It has invoked Article 49.3 of the Constitution, allowing the government to bypass parliament which should result in the reform becoming law.

Normally, new bills proposed by the government and new private members bills must be approved by both chambers before becoming law.

The rarity of such action can be summed up by the fact the article has been used just 86 times since its inception in 1958.

But in fact the last time it was used was in February 2015 to push through a controversial economic reform plan.

“Because the country must move forward, the cabinet has authorised me to act on behalf of the government,” Prime Minister Manuel Valls told parliament of this latest move to implement 49.3. His declaration was met with a mixture of boos and cheers.

Valls was also gently trolled on Twitter by the official account of US TV series House of Cards, which posted a video of its fictional, machiavellian American president Frank Underwood laughing as the tweet told Valls “Democracy is so overrated”. Valls had the humour to reply.
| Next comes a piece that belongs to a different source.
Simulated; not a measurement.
{"formula": "Mg2ScO2(BO3)", "space_group": "Pbam", "property": "electric field gradients and quadrupole couplings", "method": {"name": "r²SCAN", "program": "dft", "known_error": "In our tests on 74 crystals, 83 quadrupole couplings of various elements lay typically 10% from the measured ones, and within 25% four times in five, though small ones can be far off."}, "notes": ["The gradients are for atoms at rest. Vzz is the tensor's principal value of largest size. A coupling is the size of eQVzz/h, for the isotope's tabulated quadrupole moment Q (Stone, IAEA, INDC(NDS)-0833, 2021). A site's number counts its element's sites in the structure's order.", "The remaining notes are on the crystal's structure and ground state.", "The gap in r²SCAN is typically 20 to 30% too narrow, by our tests."], "caution": "Some of these results are doubtful; see the notes after them.", "structure": {"cell": {"a": 9.385, "b": 12.423, "c": 3.089}, "sites": [["Mg", "2a", 0, 0, 0], ["Mg", "2d", 0, 0.5, 0.5], ["Mg", "4g", 0.0048, 0.283, 0], ["Sc", "4h", 0.2379, 0.1184, 0.5], ["B", "4h", 0.2215, 0.8603, 0.5], ["O", "4g", 0.1026, 0.1431, 0], ["O", "4g", 0.1125, 0.5772, 0], ["O", "4h", 0.1312, 0.356, 0.5], ["O", "4h", 0.1437, 0.7651, 0.5], ["O", "4h", 0.148, 0.957, 0.5]], "relaxed_in": "r²SCAN", "starting_structure": "a guess, made by putting other elements into another crystal's structure, and relaxing or resizing it with learned potentials"}, "values": {"sites": {"Mg1": {"Vzz_1e21_V_per_m2": -2.03, "asymmetry": 0.02, "isotope": "25Mg", "quadrupole_coupling_size_MHz": 9.78, "highest_NQR_line_MHz": 2.93}, "Mg2": {"Vzz_1e21_V_per_m2": -1.03, "asymmetry": 0.94, "isotope": "25Mg", "quadrupole_coupling_size_MHz": 4.95, "highest_NQR_line_MHz": 1.32}, "Mg3": {"Vzz_1e21_V_per_m2": -2.45, "asymmetry": 0.06, "isotope": "25Mg", "quadrupole_coupling_size_MHz": 11.8, "highest_NQR_line_MHz": 3.54}, "Sc": {"Vzz_1e21_V_per_m2": 4.51, "asymmetry": 0.58, "isotope": "45Sc", "quadrupole_coupling_size_MHz": 24.0, "highest_NQR_line_MHz": 4.96}, "B": {"Vzz_1e21_V_per_m2": 2.75, "asymmetry": 0.09, "Vzz_axis": "along c", "isotope": "11B", "quadrupole_coupling_size_MHz": 2.7, "highest_NQR_line_MHz": 1.35}, "O1": {"Vzz_1e21_V_per_m2": 1.64, "asymmetry": 0.3, "isotope": "17O", "quadrupole_coupling_size_MHz": 1.01, "highest_NQR_line_MHz": 0.299}, "O2": {"Vzz_1e21_V_per_m2": 2.34, "asymmetry": 0.12, "isotope": "17O", "quadrupole_coupling_size_MHz": 1.45, "highest_NQR_line_MHz": 0.433}, "O3": {"Vzz_1e21_V_per_m2": 6.16, "asymmetry": 0.83, "isotope": "17O", "quadrupole_coupling_size_MHz": 3.81, "highest_NQR_line_MHz": 1.04}, "O4": {"Vzz_1e21_V_per_m2": 5.96, "asymmetry": 0.96, "isotope": "17O", "quadrupole_coupling_size_MHz": 3.69, "highest_NQR_line_MHz": 0.981}, "O5": {"Vzz_1e21_V_per_m2": 6.14, "asymmetry": 0.89, "isotope": "17O", "quadrupole_coupling_size_MHz": 3.8, "highest_NQR_line_MHz": 1.02}}}, "ground_state": {"method": "r²SCAN", "program": "dft", "energy_above_hull_meV_per_atom": 1, "magnetic_order": "none"}, "notes_on_the_results": {"notes": ["By Löwdin's projections, B's p orbital along the axis of Vzz holds 0.53 electrons, and the two across it 0.64 each on average. These counts move charge from anions to cations, so they compare only between sites with like neighbours, and to about 0.03 electron. In our tests an imbalance of under 0.2 electron followed the gradient poorly.", "Where the asymmetry is near 1, Vzz's sign and axis say little."]}, "run_times": {"this_property": ["r²SCAN single point with electric field gradients (36 atoms, 108 k-points): 10 s on 16 vCPUs (AMD EPYC).", "r²SCAN single point (36 atoms, 108 k-points): 18 s on 16 vCPUs (AMD EPYC).", "Together these used 7.5 vCPU-minutes."]}}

The only way any bill brought in through article 49.3 can be stopped is by a vote of no-confidence. The translation from French in article 49 roughly says the prime minister may, after deliberation by the Council of Ministers, commit the government’s responsibility to the National Assembly on the passing of a bill.

In this case, the text shall be regarded as carried unless a motion of censure, tabled within the succeeding twenty-four hours, is passed. It has to be signed by at least one tenth of the members of the National Assembly.

In recent times, between May 1988 and May 1991 former Prime Minister Michel Rocard invoked article 49.3 28 times. Five confidence motions were filed by the opposition, rejected every time.

The controversy over 49.3 came on the back of the protests, sometimes violent, across France over the introduction of the labor reform.

With the focus switching to how the bill will become law, this is a recap on what the reform will mean for French workers:

The 35-hour week will remain in place, but as an average. Companies can negotiate with local trade unions on more or fewer hours from week to week, up to a maximum of 46 hours.

Firms will be given greater freedom to reduce pay.

The law will ease conditions for laying off workers which is strongly regulated in France.

Employers will be given more leeway to negotiate holidays and special leave, such as maternity or for getting married. These are also heavily-regulated.